Cadiz, then, has besides these older streets,
its brand new squares, where the bands
triumph and dominate of summer evenings,
on a green-shelved scaffold, under the light
of golden-flowered lamps that scorn the
sharp-rayed stars cutting the blue darkness
above them. This is the square of San
Antonio, with low stone seats all round it
low iron-backed seats, where you sit and tip
off the white column of ash from your cigar
against the end of your boot, and try and look
as if you saw nothing as Pedro's cheek comes
so very near the brown-redness of Juanna's,
that you really wonder the fat, comfortable,
old burgess of a father, who is talking
patriotism with the thin neighbour on the next
seat, does not make some remark.

This is the square, where in sixteen hundred
and forty-eight (there is no doubt in Cadiz
about it), the figure of the saint came down
from its pedestal (in a high wind) to succour
and heal some poor stricken water-carriers.
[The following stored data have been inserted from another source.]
Computed values

- CoFe (space group Pm-3m): PBEsol mean atomic volume 10.9 Å³/atom [experiment: volume = 11.66 Å³/atom (diffraction)]
- monoclinic ordered Ge0.25Si0.75O2 (space group C2/m), +2.4% biaxial strain in the (001) plane: PET-OMat-S (machine-learned potential) mean atomic volume 8.7 Å³/atom
- tetragonal ordered GeSe0.5S0.5 (space group P4/mmm): r²SCAN+rVV10 mean atomic volume 20.7 Å³/atom
- monoclinic Zr4GeSb7 (space group Pm): PET-MAD-S 1.6 (machine-learned potential) mean atomic volume 23.6 Å³/atom
- orthorhombic TiWO5 (space group Amm2), +1.2% biaxial strain in the (001) plane: PET-OMat-S (machine-learned potential) mean atomic volume 13.7 Å³/atom
- monoclinic Ga4PAsSb2 (space group Pm), +2.4% uniaxial strain along [100]: PBEsol mean atomic volume 25.2 Å³/atom
- CaCl2-type calcium bromide (space group Pnnm): PBEsol mean atomic volume 31.9 Å³/atom [experiment: volume = 32.74 Å³/atom (diffraction)]
- Cd2ZnS2Se (space group I-4m2), +0.5% biaxial strain in the (001) plane: WC mean atomic volume 23.8 Å³/atom
- trigonal KAlMo2O8 (potassium aluminum molybdate) (space group P-3m1), -2.4% biaxial strain in the (0001) plane: PET-OMat-S (machine-learned potential) mean atomic volume 16.3 Å³/atom
- monoclinic GeSi11 (space group Cm), +2.4% biaxial strain in the (001) plane: Tersoff (force field) mean atomic volume 20.8 Å³/atom
- MnS (space group I-4m2), -1% biaxial strain in the (001) plane: PBE mean atomic volume 20.5 Å³/atom [experiment: unstrained MnS (F-43m): volume = 21.95 Å³/atom (diffraction)]
- monoclinic Ni3GeO4 (space group Cm), +1% uniaxial strain along [001]: rev-vdW-DF2 mean atomic volume 9.9 Å³/atom
- monoclinic ordered HfS0.6Se1.4 (space group Cm): PBE+D3(BJ) mean atomic volume 23.6 Å³/atom
- rhombohedral NaInF4 (space group R-3m): PET-MAD-S 1.6 (machine-learned potential) mean atomic volume 12.7 Å³/atom
- orthorhombic Ti2IrCo5 (space group Amm2): LDA mean atomic volume 11.3 Å³/atom
- CuAu-ordered Ga2PAs (space group P-4m2): r2SCAN mean atomic volume 21.5 Å³/atom
- wurtzite magnesium telluride (space group P63mc), -1.2% biaxial strain in the (0001) plane: PBEsol mean atomic volume 33.0 Å³/atom [experiment: unstrained MgTe (P63mc): volume = 33.00 Å³/atom (diffraction)]
- trigonal SnWS3Se (space group P3m1): PBE+D3(BJ) mean atomic volume 20.1 Å³/atom
- Sn6BiAs3 (space group R-3m): r²SCAN+D3(BJ) mean atomic volume 31.7 Å³/atom
- tetragonal Ba3Ge2 (space group P43212): PET-OMAD-S (machine-learned potential) mean atomic volume 32.9 Å³/atom
- GaAl5P3As3 (space group P3m1), at 2 GPa: CHGNet 0.3.0 (machine-learned potential) mean atomic volume 21.4 Å³/atom
- Sc2O3 (space group P-3m1): PET-OMat-S (machine-learned potential) mean atomic volume 11.3 Å³/atom [experiment: Sc2O3 (Ia-3): volume = 11.96 Å³/atom (diffraction)]
- C15 CaAl2 (space group Fd-3m), +1% biaxial strain in the (001) plane: LDA mean atomic volume 20.4 Å³/atom [experiment: unstrained CaAl2 (Fd-3m): volume = 21.49 Å³/atom (diffraction)]
- monoclinic NaHSeO4 (sodium hydrogen selenate) (space group P21/c): r2SCAN mean atomic volume 12.8 Å³/atom [experiment: volume = 13.01 Å³/atom (diffraction)]
- tetragonal Pb2TiRuO6 (space group P4/mmm): MACE-MPA-0 (machine-learned potential) mean atomic volume 12.7 Å³/atom
- tetragonal SrNi2As2 (space group I4/mmm), +1% biaxial strain in the (001) plane: PET-MAD-S 1.6 (machine-learned potential) mean atomic volume 18.2 Å³/atom
- monoclinic MgCdZn2Se4 (space group Pm): PBE mean atomic volume 25.8 Å³/atom
- InAl2N3 (space group P-3m1): LDA mean atomic volume 11.5 Å³/atom
- monoclinic Sn2GeSi3N8 (space group C2), +0.8% biaxial strain in the (001) plane: PBE mean atomic volume 11.9 Å³/atom
- tetragonal Y2PdInSn4 (space group P4/mmm), -1.5% uniaxial strain along [110]: PBEsol mean atomic volume 22.8 Å³/atom
- fcc titanium: PBE mean atomic volume 17.5 Å³/atom [experiment: Ti (P63/mmc): volume = 17.64 Å³/atom (diffraction)]
- cubic OsO3 (osmium trioxide) (space group Pm-3m): LAK mean atomic volume 13.4 Å³/atom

Nobody can disbelieve it, for there is the
clearest possible evidence (much more clear
than about the Commandant's statue in Don
Juan) that the saint was seen getting down
from his pedestal and getting up again. Ask
at any of those fizzling fry fish shops, that
flame purgatorially at night, and they will tell
you, with any number of oaths you may
require, that greater miracles have been done
here than anywhere in Spain. Why there was
one local saint who was not quite sure if it was
right to attempt to perform a miracle, and
save a mason who was falling from a scaffold
in the Franciscan church; so he went home
and prayed to the Virgin, and the answer came
that it was right. So off he posted back to
the church, expecting to find the man dead, and
intending to rub him all over with the great
Arab doctor Ben Hollowaway's ointment.
To his wonder and delight, he found the man,
by the Virgin's aid, suspended in mid-air;
and he stretched out his hand and drew him
back on the scaffold. This is nothing; for
Saint Vincent swam down a river on a millstone,
to which the Moors had tied him. And
even this is a trifle to the miracle of Father
Joseph, of the Convent of the Bleeding Heart,
at Seville; for he, one burning day in July,
having forgotten the dinner hour in the
refectory, went out in the olive garden of the
convent; and, holding a raw beefsteak in his
hand, held it up to the sun, which, focussing
instantly upon it, cooked it in exactly three
minutes. His absurd calumniators, indeed,
hating and fearing truth, and materialists to
a man, go so far as shamelessly to impugn the
splendour of this miracle, and to assert that
the saint took the steak out with him ready
cooked. But even this great proof of the
triumph of our faith pales before the great
and crowning proof of Christian charity,
given us by Brother Lorenzo, of the Minorite
Convent, at Bilboa, who, one day, going into
a vineyard to eat grapes and meditate alone
(Nanita, of the neighbouring posada of Villa
Dolces, is the witness of this miracle), held
out his hand, as men do, to see if it rained:
at that moment, a thrush from a neighbour-
pomegranate tree flew down and laid an egg
in the cup of his hand, then accidentally
hollowed into the shape of a nest. The holy
man, praying for aid with divine patience,
actually waited till the whole five eggs were
laid and hatched, and the grateful bird, in
the presence of Nanita and thousands of
peasants, flew to the nearest fig tree, changed
itself into an angel, and sung the Nunc
Dimittis or Song of Simeon.

After such miracles as these, it is quite
ridiculous to disbelieve the story of the
statue merely coming down from its pedestal.